This month we feature conjoined twins, Chang & Eng Bunker.
One thing we know for sure about the sexuality of conjoined twins: People who aren't conjoined are fascinated by it. When it was announced that conjoined twins Chang & Eng Bunker, best known as The Siamese Twins, were planning to come to France in 1831, French authorities were so afraid of the effect the men, then twenty, would have on France’s women that they banned their entrance into the country.
One story held that Chang interfered in one of Eng’s pursuits, and that, according to one newspaper, “the brothers would have engaged in a duel, but ‘the parties could not agree on a distance’.” This and other tales were more than likely unfounded, but provided opportunities for public mockery.
In one extreme example, when a woman in Kentucky gave birth to stillborn conjoined twins, she “claimed she had seen numerous representations of the twins in newspaper advertisements around the time she conceived her children, which affected her imagination.”

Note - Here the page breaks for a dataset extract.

Calculated properties

| formula | symmetry | method | result |
|---|---|---|---|
| K4Pr3NpS8 | R-3m | r2SCAN+rVV10 | in-plane (ab) electron effective mass 0.53 m_e; electron effective mass along c 0.80 m_e |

Their Traphill home is where they shared a bed built for four. Chang and his wife had eleven children; Eng and his wife had ten. In time, the wives began to squabble and eventually two separate households were set up just west of Mount Airy, North Carolina in the community of White Plains – the twins would alternate spending three days at each home. During the American Civil War, Chang's son Christopher and Eng's son Stephen both fought for the Confederacy. Chang and Eng lost part of their property as a result of the war, and were very bitter in their denunciation of the government in consequence. After the war, they again resorted to public exhibitions, but were not very successful. They always maintained a high character for integrity and fair dealing, and were much esteemed by their neighbors. Today their descendants number more than 1500.